▸ **What you will do**: In the article on China's anti-monopoly law, how much did Coca-Cola offer for China Huiyuan?

▸ **Passage shown**:
Mar 18th 2009 | HONG KONG
From The Economist print edition

China indicates the real targets of its anti-monopoly law: outsiders

LAST August, after 14 years of debate, the Chinese government at last imposed what was informally referred to as its “economic constitution”, a broad anti-monopoly law for a country rife with state-imposed monopolies. In the subsequent months, people have wondered how the law would be applied, and whether it would advance China's transformation into a market economy, or serve as an impediment to genuine competition. On Wednesday March 18th an answer emerged with the rejection of the largest outright acquisition by a foreign company, a $2.4 billion offer by Coca-Cola for China Huiyuan, the country's largest juice company.

When the deal was announced last September, it was at a price three times Huiyuan's valuation at the time. Since then, as global markets have collapsed, it has only become more appealing. Huiyuan is a private company and juice had previously been free of government control, so theoretically it should have been available for purchase. “It is a very unfortunate outcome in an industry that has no economic or national-security significance,” says Lester Ross of WilmerHale, a law firm, in Beijing.

The most benign interpretation of the rejection being bandied about by lawyers and bankers is that it reflects a political response to critical comments by America's new administration—a warning, of sorts, that could dissipate quickly if the economic relationship between China and America can find a firm footing. The more dire interpretation is that even as China publicly urges other countries to commit to opening their markets to Chinese investment and trade, it is imposing yet another barrier to outsiders. Worse still, the barriers are in its domestic consumer sector, one of the rare global economic bright spots.

Adding irony to the decision, it comes just as the Chinese government is indicating that it is actively encouraging, if not forcing, consolidation and greater market concentration in a number of areas, including steel, cars and airlines, and just after it imposed a new oligopoly in telecommunications. No domestic Chinese transaction has fallen foul of the new monopoly law.

Signs that foreign companies might be the primary targets of the law began to emerge in November, when a merger between two brewers, America's Anheuser-Busch and Belgium's InBev, was endorsed by Chinese regulators only on the condition that the combined firm's existing interest in several domestic breweries be frozen. In particular, Anheuser-Busch's non-controlling 27% stake in Tsingtao, a leading Chinese brewer, was largely liquidated in January after what is presumed to be pressure from the government.

The Coca-Cola Company holds as much as half of the domestic Chinese market for carbonated beverages, but the juice business is highly fragmented. Estimates are not particularly reliable, but various accounts suggest the two companies would control more than of 20% of the juice business. In a brief statement, China's ministry of commerce said Coke's “dominant status” might “imperil” small competitors and force consumers to face higher prices and less choice.

After the decision was announced, investment banks were left wondering, in the words of one employee, whether “a key plank in their business had just blown up.” Coke has spent years developing its presence in China, and has invested heavily, presumably making it one of the world's more acceptable buyers. It is also one of the few companies able to finance a big deal in today's difficult circumstances. If Coke was not acceptable to the Chinese authorities, then who is? The rejection will inevitably be used as evidence of non-reciprocity, and the collusion between the country's state and private sectors, by anyone opposed to China's recent efforts to buy companies abroad.

Deepening the gloom, another new Chinese law comes into effect on May 1st, subjecting any transfer of a state-controlled asset to yet another layer of review, this time by a local commission. Theoretically this is not aimed at any particular kind of acquirer, and would not block well-conceived deals, but that, of course, was said about the monopoly law as well. The new law had not received much attention. It will now.

▸ **Data records**:

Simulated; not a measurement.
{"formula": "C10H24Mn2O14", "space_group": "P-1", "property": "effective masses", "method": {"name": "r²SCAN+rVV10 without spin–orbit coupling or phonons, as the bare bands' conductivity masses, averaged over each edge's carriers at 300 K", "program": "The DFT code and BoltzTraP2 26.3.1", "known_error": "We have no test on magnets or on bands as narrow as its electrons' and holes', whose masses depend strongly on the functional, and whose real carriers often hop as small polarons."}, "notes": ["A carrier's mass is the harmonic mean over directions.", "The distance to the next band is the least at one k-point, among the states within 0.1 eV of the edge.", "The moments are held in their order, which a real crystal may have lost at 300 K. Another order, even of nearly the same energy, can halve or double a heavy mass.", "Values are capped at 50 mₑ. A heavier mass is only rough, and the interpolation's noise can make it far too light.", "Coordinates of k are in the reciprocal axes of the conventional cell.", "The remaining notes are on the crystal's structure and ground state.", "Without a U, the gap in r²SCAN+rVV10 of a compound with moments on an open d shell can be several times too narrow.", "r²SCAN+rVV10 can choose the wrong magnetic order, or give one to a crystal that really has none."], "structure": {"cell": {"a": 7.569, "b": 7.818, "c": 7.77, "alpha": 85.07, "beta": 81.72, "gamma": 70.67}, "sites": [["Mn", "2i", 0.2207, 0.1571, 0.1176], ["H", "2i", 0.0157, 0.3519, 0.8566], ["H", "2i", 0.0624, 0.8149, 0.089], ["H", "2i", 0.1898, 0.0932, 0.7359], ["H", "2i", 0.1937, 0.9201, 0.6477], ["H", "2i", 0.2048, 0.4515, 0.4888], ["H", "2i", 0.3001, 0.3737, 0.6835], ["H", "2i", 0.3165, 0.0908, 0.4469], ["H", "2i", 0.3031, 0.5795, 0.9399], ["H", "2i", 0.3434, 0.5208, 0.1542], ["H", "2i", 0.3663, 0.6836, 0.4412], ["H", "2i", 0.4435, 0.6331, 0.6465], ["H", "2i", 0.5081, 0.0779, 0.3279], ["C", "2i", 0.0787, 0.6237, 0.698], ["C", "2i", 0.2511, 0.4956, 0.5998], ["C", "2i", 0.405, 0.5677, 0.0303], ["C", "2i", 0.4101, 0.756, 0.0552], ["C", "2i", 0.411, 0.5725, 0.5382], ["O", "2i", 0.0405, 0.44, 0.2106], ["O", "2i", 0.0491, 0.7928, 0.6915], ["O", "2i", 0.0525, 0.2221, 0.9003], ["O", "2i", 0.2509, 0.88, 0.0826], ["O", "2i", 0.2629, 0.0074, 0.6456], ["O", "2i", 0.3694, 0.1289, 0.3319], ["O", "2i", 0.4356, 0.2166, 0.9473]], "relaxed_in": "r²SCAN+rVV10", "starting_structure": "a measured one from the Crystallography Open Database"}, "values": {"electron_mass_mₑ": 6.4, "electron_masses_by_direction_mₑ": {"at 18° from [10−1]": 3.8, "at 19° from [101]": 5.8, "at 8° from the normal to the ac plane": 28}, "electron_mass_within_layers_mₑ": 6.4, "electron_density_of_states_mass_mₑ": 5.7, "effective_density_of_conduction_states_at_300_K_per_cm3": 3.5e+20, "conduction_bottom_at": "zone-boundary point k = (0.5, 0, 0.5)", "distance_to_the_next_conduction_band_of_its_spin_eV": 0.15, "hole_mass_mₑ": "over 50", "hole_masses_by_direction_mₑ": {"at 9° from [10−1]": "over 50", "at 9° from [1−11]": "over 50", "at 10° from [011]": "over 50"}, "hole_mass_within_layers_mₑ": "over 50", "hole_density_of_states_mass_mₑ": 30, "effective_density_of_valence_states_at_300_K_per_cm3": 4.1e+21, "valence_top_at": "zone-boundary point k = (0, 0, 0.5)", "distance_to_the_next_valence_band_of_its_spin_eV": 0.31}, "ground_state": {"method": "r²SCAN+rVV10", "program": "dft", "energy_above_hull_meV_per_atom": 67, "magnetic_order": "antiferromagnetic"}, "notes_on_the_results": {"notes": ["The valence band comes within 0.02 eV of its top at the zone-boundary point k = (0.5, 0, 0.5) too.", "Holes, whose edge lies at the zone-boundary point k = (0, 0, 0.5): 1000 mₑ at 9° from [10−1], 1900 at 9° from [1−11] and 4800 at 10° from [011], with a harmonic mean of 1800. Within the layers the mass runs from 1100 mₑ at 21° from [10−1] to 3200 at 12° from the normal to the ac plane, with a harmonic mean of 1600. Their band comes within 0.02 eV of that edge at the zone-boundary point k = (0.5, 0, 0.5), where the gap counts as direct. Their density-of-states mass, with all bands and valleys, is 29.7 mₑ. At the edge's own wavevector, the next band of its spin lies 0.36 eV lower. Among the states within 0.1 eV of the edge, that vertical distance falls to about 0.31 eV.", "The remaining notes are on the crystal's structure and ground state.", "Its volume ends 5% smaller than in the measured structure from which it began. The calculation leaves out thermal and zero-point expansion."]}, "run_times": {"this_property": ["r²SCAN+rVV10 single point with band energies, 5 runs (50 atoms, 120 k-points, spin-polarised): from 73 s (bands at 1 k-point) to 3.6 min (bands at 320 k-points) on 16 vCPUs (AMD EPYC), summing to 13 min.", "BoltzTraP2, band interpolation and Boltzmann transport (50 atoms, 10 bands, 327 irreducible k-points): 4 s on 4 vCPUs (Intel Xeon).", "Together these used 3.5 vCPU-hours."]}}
--
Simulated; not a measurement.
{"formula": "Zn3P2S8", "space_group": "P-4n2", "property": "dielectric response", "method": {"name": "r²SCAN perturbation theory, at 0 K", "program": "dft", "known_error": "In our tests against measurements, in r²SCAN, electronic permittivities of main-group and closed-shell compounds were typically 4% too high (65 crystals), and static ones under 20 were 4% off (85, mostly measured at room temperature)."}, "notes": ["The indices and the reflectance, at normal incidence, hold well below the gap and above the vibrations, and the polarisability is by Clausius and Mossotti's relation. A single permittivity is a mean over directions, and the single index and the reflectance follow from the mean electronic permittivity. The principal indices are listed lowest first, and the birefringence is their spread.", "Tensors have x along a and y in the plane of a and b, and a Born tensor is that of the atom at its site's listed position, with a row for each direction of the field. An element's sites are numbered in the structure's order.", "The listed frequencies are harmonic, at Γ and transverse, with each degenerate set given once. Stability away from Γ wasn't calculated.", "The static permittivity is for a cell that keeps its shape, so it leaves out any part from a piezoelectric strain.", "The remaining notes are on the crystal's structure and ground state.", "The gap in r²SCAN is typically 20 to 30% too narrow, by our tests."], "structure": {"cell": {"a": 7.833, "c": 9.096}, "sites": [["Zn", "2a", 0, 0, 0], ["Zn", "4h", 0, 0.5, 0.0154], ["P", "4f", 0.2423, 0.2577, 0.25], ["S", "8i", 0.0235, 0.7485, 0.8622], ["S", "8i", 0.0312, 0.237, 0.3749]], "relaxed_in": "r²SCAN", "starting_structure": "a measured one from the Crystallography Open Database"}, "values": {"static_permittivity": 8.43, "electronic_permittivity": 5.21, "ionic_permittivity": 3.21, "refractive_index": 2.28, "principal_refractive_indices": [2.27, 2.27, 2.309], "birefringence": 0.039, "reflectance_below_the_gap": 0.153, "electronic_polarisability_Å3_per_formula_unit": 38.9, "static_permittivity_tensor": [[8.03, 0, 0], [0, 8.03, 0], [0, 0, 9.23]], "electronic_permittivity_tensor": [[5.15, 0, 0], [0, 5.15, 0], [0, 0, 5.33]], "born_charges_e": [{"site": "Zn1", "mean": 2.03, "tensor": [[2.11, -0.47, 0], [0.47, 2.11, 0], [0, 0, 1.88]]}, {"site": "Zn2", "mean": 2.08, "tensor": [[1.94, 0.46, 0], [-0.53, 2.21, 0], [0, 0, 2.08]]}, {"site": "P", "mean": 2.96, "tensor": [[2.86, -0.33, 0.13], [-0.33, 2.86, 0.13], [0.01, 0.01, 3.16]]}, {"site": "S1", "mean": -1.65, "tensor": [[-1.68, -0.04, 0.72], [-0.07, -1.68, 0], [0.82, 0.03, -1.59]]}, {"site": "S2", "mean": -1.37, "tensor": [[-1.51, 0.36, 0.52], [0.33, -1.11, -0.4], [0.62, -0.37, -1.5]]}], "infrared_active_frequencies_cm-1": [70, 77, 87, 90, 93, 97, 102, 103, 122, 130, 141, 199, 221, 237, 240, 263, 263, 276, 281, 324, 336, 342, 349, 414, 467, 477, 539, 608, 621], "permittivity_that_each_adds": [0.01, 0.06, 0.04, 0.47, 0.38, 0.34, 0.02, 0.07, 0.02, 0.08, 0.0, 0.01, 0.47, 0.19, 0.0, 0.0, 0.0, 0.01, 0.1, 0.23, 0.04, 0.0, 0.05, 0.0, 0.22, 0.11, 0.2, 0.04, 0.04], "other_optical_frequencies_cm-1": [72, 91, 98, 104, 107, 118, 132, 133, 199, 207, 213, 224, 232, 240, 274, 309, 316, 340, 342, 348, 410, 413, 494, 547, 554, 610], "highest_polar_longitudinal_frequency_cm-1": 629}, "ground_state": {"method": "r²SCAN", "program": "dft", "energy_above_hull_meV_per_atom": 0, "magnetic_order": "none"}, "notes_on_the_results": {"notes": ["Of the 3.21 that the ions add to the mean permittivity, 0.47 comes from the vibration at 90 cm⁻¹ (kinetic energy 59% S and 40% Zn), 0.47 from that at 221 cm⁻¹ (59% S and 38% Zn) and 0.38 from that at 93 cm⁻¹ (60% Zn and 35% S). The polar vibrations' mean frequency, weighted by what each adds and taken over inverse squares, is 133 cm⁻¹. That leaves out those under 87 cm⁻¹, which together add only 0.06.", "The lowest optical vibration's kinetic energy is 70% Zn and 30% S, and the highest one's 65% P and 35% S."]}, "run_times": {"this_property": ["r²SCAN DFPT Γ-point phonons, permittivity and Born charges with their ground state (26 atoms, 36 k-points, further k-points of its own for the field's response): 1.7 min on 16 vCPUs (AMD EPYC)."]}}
* * *
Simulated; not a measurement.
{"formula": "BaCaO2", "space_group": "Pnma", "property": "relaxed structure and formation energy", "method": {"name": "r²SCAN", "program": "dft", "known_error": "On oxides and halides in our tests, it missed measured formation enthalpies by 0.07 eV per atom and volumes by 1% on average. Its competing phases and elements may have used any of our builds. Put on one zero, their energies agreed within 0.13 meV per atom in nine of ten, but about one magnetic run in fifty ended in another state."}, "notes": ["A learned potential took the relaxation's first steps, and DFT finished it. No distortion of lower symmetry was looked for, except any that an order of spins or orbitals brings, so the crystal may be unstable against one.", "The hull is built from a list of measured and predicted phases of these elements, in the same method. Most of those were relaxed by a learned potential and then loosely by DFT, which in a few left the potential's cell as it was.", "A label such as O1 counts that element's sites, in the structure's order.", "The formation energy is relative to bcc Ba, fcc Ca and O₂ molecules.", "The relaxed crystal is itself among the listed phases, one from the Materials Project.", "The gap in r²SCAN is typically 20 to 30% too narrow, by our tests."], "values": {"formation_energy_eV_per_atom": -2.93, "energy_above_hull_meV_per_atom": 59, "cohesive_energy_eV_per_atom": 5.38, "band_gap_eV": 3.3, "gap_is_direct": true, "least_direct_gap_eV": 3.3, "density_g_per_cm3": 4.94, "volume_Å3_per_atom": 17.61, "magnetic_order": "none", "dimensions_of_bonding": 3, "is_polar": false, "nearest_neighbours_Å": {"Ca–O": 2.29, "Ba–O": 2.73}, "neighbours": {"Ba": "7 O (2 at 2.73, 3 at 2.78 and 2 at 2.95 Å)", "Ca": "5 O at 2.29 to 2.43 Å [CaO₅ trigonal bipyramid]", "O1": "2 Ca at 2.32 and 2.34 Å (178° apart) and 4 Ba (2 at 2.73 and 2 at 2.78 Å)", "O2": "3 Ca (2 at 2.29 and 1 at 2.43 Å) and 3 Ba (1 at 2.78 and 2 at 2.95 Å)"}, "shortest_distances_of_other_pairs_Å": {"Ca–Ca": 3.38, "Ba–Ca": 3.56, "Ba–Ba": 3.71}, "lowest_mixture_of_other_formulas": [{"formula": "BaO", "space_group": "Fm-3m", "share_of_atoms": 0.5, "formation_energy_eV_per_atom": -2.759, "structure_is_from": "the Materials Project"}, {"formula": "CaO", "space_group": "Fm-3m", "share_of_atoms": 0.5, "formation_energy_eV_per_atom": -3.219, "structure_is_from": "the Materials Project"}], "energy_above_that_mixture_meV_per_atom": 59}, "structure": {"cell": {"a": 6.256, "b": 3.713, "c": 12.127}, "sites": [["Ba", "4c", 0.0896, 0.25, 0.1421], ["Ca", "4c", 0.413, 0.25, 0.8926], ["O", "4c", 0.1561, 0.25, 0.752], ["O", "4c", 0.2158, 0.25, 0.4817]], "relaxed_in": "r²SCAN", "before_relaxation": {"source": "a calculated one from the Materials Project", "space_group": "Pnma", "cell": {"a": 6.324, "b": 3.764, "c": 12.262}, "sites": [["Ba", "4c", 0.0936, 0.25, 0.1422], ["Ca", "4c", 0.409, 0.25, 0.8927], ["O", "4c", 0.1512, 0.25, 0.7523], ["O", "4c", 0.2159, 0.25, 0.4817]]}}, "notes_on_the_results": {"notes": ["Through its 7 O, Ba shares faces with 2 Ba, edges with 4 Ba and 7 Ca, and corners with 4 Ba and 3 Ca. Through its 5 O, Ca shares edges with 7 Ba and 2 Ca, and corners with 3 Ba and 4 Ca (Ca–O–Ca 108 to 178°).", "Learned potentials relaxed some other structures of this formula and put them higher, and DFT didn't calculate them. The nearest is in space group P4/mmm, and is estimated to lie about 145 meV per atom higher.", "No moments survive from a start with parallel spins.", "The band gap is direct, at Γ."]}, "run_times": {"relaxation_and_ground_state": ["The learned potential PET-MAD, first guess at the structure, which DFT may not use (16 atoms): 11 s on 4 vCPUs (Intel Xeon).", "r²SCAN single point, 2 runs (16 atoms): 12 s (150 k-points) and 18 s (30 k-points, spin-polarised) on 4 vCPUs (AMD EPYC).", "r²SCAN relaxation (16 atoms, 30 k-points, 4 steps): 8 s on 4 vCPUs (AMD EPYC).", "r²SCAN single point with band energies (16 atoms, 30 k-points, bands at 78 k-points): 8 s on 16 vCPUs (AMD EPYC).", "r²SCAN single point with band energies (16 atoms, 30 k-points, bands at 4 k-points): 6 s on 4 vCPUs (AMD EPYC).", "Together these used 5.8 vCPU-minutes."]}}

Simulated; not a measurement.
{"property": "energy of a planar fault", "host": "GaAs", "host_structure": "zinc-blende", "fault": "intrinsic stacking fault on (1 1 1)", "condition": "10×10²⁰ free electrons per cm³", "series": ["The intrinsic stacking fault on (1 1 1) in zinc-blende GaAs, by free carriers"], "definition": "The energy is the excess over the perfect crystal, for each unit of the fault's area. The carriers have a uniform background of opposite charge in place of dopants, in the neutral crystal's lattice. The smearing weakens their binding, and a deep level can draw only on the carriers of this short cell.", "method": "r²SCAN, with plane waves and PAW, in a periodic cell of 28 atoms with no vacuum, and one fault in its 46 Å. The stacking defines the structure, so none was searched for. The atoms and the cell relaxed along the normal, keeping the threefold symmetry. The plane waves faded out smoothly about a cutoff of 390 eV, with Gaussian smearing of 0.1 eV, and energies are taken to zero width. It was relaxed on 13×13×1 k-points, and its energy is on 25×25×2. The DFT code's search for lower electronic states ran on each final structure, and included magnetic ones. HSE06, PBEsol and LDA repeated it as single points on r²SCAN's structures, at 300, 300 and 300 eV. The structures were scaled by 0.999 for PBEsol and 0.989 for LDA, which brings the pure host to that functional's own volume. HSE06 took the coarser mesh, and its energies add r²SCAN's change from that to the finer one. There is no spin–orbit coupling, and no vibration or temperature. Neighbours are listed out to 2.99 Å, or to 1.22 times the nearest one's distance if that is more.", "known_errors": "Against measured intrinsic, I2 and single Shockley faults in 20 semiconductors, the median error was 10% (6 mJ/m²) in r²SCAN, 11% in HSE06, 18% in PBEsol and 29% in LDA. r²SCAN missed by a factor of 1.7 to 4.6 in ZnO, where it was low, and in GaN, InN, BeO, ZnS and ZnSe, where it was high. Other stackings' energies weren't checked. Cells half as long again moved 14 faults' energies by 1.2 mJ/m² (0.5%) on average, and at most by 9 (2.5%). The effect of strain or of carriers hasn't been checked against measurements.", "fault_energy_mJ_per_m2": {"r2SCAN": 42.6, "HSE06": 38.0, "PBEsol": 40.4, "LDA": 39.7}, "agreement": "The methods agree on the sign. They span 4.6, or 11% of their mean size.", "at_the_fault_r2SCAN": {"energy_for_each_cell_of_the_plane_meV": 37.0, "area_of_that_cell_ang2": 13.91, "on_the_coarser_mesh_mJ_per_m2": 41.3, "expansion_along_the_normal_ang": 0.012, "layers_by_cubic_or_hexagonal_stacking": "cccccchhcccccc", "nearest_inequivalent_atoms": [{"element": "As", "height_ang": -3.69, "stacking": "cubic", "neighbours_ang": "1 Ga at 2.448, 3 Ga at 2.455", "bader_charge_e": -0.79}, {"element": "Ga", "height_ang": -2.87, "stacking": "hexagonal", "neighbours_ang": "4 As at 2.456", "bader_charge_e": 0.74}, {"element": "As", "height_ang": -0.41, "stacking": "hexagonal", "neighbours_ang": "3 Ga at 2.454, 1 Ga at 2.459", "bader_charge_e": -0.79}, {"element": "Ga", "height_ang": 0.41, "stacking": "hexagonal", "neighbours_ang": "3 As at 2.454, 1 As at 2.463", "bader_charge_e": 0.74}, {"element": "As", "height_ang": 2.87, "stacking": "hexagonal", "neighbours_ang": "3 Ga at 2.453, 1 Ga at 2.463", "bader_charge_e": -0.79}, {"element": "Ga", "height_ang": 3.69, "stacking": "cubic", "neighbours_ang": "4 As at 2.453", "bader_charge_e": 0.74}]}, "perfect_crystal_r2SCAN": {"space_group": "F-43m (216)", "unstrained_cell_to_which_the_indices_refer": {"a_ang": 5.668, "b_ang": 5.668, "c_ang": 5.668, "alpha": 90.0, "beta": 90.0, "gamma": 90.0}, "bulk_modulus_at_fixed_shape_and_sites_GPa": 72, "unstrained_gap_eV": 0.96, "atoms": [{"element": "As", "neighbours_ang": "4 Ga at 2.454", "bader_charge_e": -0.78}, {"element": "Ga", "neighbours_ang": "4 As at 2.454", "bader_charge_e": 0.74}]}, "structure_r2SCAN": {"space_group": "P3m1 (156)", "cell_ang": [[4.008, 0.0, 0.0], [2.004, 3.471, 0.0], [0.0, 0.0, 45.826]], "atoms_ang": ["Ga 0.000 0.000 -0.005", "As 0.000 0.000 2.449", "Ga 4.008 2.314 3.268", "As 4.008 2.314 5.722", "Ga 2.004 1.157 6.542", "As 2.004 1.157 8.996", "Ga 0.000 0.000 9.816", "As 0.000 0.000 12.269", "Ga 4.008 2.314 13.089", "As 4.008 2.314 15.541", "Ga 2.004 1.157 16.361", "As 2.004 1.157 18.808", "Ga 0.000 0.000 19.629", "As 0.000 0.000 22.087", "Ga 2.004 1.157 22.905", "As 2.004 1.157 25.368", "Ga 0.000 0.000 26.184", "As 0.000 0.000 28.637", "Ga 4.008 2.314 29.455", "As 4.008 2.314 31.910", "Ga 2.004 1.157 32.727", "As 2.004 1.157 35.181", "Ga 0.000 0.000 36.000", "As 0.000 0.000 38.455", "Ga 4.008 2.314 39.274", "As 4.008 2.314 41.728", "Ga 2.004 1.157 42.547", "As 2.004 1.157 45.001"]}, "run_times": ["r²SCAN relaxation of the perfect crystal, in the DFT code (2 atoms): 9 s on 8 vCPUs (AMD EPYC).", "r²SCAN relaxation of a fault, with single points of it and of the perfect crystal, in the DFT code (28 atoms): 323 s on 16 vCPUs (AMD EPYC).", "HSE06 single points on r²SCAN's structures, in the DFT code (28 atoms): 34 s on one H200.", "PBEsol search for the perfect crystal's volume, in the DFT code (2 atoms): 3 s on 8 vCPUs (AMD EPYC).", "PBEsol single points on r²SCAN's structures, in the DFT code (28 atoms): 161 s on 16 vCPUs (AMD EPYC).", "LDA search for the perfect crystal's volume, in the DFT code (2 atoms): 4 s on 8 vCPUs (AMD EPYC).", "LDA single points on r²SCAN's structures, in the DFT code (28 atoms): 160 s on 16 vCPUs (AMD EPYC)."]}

▸ **Answer box**: $2.4 billion.